Problem details »
In the entries below, every line with the string "band" is to be reported.

··· The data ···

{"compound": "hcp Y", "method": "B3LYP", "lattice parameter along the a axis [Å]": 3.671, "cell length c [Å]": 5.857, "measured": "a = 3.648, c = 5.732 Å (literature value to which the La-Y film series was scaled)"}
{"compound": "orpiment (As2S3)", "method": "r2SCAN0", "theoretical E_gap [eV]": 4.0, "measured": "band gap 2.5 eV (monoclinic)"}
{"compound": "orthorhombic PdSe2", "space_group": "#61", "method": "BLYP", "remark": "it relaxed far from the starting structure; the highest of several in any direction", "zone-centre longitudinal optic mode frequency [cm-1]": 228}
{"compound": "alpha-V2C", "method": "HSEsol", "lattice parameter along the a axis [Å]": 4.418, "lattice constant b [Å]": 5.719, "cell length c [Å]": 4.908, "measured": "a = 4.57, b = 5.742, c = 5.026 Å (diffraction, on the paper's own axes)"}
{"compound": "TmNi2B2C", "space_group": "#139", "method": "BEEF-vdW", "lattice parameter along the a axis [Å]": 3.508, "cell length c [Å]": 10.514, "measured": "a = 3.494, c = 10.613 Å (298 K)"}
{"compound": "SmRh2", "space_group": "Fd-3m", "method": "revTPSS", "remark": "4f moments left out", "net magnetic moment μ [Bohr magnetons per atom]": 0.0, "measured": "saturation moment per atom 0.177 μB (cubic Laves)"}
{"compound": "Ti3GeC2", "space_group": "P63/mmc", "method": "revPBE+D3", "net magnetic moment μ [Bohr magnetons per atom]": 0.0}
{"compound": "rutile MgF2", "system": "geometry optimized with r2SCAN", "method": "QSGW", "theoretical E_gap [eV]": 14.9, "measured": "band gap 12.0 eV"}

···

Task response »
{"compound": "orpiment (As2S3)", "method": "r2SCAN0", "theoretical E_gap [eV]": 4.0, "measured": "band gap 2.5 eV (monoclinic)"}
{"compound": "rutile MgF2", "system": "geometry optimized with r2SCAN", "method": "QSGW", "theoretical E_gap [eV]": 14.9, "measured": "band gap 12.0 eV"}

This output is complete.